After the reported slow down in October and the claims of a “soft landing” by China’s economists at APEC, the International Monetary Fund (IMF) warned that China’s banks were susceptible to off-balance sheet lending and a sudden increase in property prices. The report by the IMF was completed in June, but it was not published until this week. Bloomberg reports:
“Despite ongoing reform and financial strength, China confronts a steady buildup of financial sector vulnerabilities,” the Washington-based IMF said in its first formal evaluation of the Chinese system. Banks need to upgrade risk-management systems, the central bank and regulators should add skilled personnel and disclosure standards must be raised, the IMF said.

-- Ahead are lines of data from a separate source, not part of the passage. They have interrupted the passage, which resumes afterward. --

Computed values

Task: estimate the DFT-LDA result for MnRh2Al [Fm-3m].
Answer: net magnetization 1.0 μB per atom

Q: What does PET-OMat-S (machine-learned potential) give for tetragonal ordered In$_{0.6}$Ga$_{0.4}$Te [I4/mmm]?
A: The Voigt–Reuss–Hill shear modulus is 17.84 GPa, the polycrystalline Young's modulus (Hill) is 46.46 GPa, the elastic modulus C$_{11}$ is 61.68 GPa, the elastic modulus C$_{12}$ is 26.09 GPa, the elastic modulus C$_{13}$ is 28.21 GPa and the elastic modulus C$_{33}$ is 64.08 GPa.

Q: What does r²SCAN give for the (0001) facet of rhombohedral Mg$_{8}$Ag$_{6}$Sn [R$\bar{3}$] (11.2 Å film)?
A: The work function φ is 3.3 eV.

Task: estimate the r²SCAN result for monoclinic Cu$_{2}$ZnSnS$_{4}$ [C2].
Answer: volume 20 Å3/atom
In the lab, Cu2ZnSnS4 (I-4) shows a volume of 20.02 Å³/atom (293 K, diffraction).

While a stress test of 17 major commercial banks showed they were resilient to isolated shocks — such as a real-estate slump or a shift in short-term versus long-term interest rates – – a combination of blows at the same time would leave the system “severely impacted,” the fund said. Over the medium term, China is building up “contingent liabilities” from its government-dominated credit allocation model, which could hamper growth.

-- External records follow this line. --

First-principles data

Calculations on In3BN4 (P-43m) (at 6 GPa) with r2SCAN meta-GGA yield an atomic volume of 12.1 Å³/atom.

With HSE06 hybrid DFT, we obtain for cubic Ba4Po3Te (Pm-3m) a polycrystalline longitudinal sound velocity of 2.890 km s⁻¹, a polycrystalline transverse sound velocity of 1.655 km s⁻¹ and a θ_D^el of 153.2 K.

Calculations on tetragonal ordered Mg0.5Cd0.5S (P4/mmm) with HSE06 hybrid DFT yield an atomic volume of 19.1 Å³/atom.

Calculations on Ga2Te5 (I4/m) (+2.25% uniaxial strain along [100], other dimensions held) with HSE12 (remark: without LO-TO splitting) yield an ω_max(Γ) of 240 1/cm.

With DFT (PBEsol), we obtain for tetragonal silicon carbide (P4_2/mnm) (-1% [100] uniaxial strain) (remark: without LO-TO splitting) an ω_max(Γ) of 908 1/cm. Experimentally, unstrained SiC (3C (zinc blende), F-43m) has a highest zone-centre phonon of 797.5 cm⁻¹ (292 K, FTIR reflectance).

With PET-OMat-S (machine-learned potential), we obtain for hexagonal Ir3Co2Ti3 (P-62m) an elastic constant C44 of 16.34 GPa, a Poisson's ratio (Hill) of 0.418, a polycrystalline longitudinal sound velocity of 4.548 km s⁻¹, a polycrystalline transverse sound velocity of 1.706 km s⁻¹ and a θ_D^el of 238.9 K.

Calculations on monoclinic AlGa2InN2As2 (Pm) (under 6 GPa) with r²SCAN+SOC yield an atomic volume of 16.4 Å³/atom.

Calculations on orthorhombic GaIrS (Pmn2_1) with DFT (PBEsol) (remark: doubtful) yield an ε_s of 28.2.

With DFT (PBEsol), we obtain for rhombohedral In5NP2As2 (R3m) a G_H of 27.38 GPa, a VRH-averaged elastic modulus E of 72.22 GPa, an elastic constant C11 of 104.6 GPa, an elastic constant C12 of 48.51 GPa, an elastic constant C13 of 41.22 GPa and an elastic constant C33 of 128.1 GPa.

Calculations on tetragonal rubidium tetrachlorochromate(II) (I4/mmm) with r2SCAN meta-GGA yield a magnetic moment per atom of 0.57 Bohr magnetons per atom.

With HISS, we obtain for δ′-niobium nitride (P6_3/mmc) a D(E) averaged from about 0.2 eV below to about 0.2 eV above E_F of 0.113 states/eV per atom.

Calculations on orthorhombic MoTa2O8 (Cmm2) with DFT (PBEsol) yield a directionally averaged hole effective mass (harmonic mean) of 2.398 m0.

Calculations on CaTi2O4-type magnesium aluminate with r²SCAN+D3(BJ)-ATM yield an atomic volume of 8.5 Å³/atom. Experiment gives MgAl2O4 (Fd-3m) a volume of 9.42 Å³/atom (diffraction).

With HSE06 hybrid DFT, we obtain for rhombohedral AlBiSbInO6 (R3) (under 2 GPa) an atomic volume of 12.9 Å³/atom.

Calculations on WZ indium phosphide (+1.5% strain along [1-100], no Poisson relaxation) with B3PW91 yield a calculated VBM–CBM gap of 1.52 eV. In experiments on InP (P63mc), the band gap is 1.42 eV (nanostructure, 300 K, photoluminescence).

Calculations on tetragonal ordered AlP0.8Sb0.2 (I-4m2) with DFT (PBEsol) yield a directionally averaged hole effective mass (harmonic mean) of 0.376 m0, a G_H of 40.88 GPa, a VRH-averaged elastic modulus E of 104.5 GPa, an elastic constant C11 of 143.0 GPa and an elastic constant C12 of 34.34 GPa.

Calculations on tetragonal MgCs2I4 (I4/mmm) with vdW-DF-C09 yield a formation enthalpy of -1.83 eV/atom.

With DFT (PBEsol), we obtain for hexagonal Ga3Cu2Sc (P6/mmm) a lowest ω_opt(Γ) (< 0 if imaginary) of -49.61 1/cm.

Calculations on rhombohedral AlInPSb (R3m) (-1.2% [1-100] uniaxial strain) with DFT (PBEsol) yield an atomic volume of 27.0 Å³/atom.

Calculations on trigonal Al2In4P3Sb3 (P3m1) (+0.8% [11-20] uniaxial strain) with rev-vdW-DF2 yield a calculated VBM–CBM gap of 0.00 eV.

Calculations on orthorhombic PbGe (Pmma) (using the SnGe cell parameters) with r²SCAN+SOC yield a D(E) averaged from about 0.2 eV below to about 0.2 eV above E_F of 0.125 states/eV per atom.

With DFT-LDA, we obtain for MgSnPAs (R3m) an atomic volume of 26.0 Å³/atom.

With DFT (PBEsol), we obtain for tetragonal Li7O2I3 (I4/mmm) a directionally averaged hole effective mass (harmonic mean) of 2.147 m0, a G_H of 20.27 GPa, a VRH-averaged elastic modulus E of 49.09 GPa, an elastic constant C11 of 66.17 GPa and an elastic constant C12 of 23.21 GPa.

With HSE06 hybrid DFT, we obtain for Sc4CuPd3 (P4/mmm) (remark: doubtful: it includes the strain energy of another functional's geometry) a formation enthalpy of -0.87 eV/atom.

With mBEEF, we obtain for Nb3TiC2N2 (Pmm2) (remark: doubtful: it includes the strain energy of another functional's geometry) a formation enthalpy of -0.96 eV/atom.

Calculations on trigonal Zr2HfGeC4 (P3m1) with PET-OMAD-S (machine-learned potential) (remark: without LO-TO splitting) yield an ω_max(Γ) of 664 1/cm.

Calculations on tetragonal Al3MgBa (I-4m2) with HISS yield an elastic constant C33 of 95.34 GPa, an elastic constant C44 of 51.75 GPa, a Poisson's ratio (Hill) of 0.181, a polycrystalline longitudinal sound velocity of 5.627 km s⁻¹, a polycrystalline transverse sound velocity of 3.511 km s⁻¹ and a θ_D^el of 393.9 K.

With HSE06 hybrid DFT, we obtain for orthorhombic CoPt2W (Cmmm) an atomic volume of 14.7 Å³/atom.

With MS1, we obtain for tetragonal niobium arsenide (P4/nmm) (using the HfAs cell parameters) a calculated VBM–CBM gap of 0.00 eV. Experiment gives unstrained NbAs (I41md) a band gap of 0 eV (a metal, no gap).

Calculations on beta-mercury sulfide (biaxially strained by +3% in the (001) plane) with LDA+SOC yield an atomic volume of 24.5 Å³/atom. Experiment gives unstrained HgS (F-43m) a volume of 25.05 Å³/atom (diffraction).

With HSE06+BSE, we obtain for orthorhombic ordered Mg0.875Cd0.125O (Cmmm) a n(589 nm) with excitonic effects of 1.882.

With GAM, we obtain for tetragonal NaRbSe (P4/nmm) (remark: without LO-TO splitting) an ω_max(Γ) of 178 1/cm.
Computed values

B2 AlRh by r²SCAN -> volume per atom 13.2 Å³/atom
HgCdSTe (R3m), -1.5% biaxial strain in the (10-10) plane by LDA -> volume per atom 28.4 Å³/atom
Ag₄PdCoSn₂ (Pm) by SevenNet-l3i5 (machine-learned potential) -> volume per atom 17.7 Å³/atom
MoFeAl₆ (C2/m), biaxially strained by +1.2% in the (100) plane by LDA -> volume per atom 13.8 Å³/atom
ZrHfSi₄ (P2/c) by PBEsol -> volume per atom 16.0 Å³/atom
Ba₃FeHg₁₀ (Pmm2) by PBE -> volume per atom 29.4 Å³/atom
BaCu2Se2 (I4/mmm) by PET-OMat-S (machine-learned potential) -> volume per atom 21.9 Å³/atom; vs observed: volume = 21.52 Å³/atom (diffraction)
YScInN3 (Imm2) by LDA -> volume per atom 12.5 Å³/atom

Today’s report underscores concern that China’s slowing growth and a cooling property market may spark a jump in non- performing loans. The MSCI China/Financials Index of shares has tumbled 23 percent this year, underperforming the broader Shanghai Composite Index of equities, which is down 10 percent.
The Chinese government responded with skepticism towards the IMF report. The Huffington Post adds:
“We have also noticed that the report contains several points of view that are not sufficiently comprehensive and objective,” the People’s Bank of China said in a statement published on its website.
It added that China needs to do its own studies to gauge the feasibility of the IMF’s recommendations.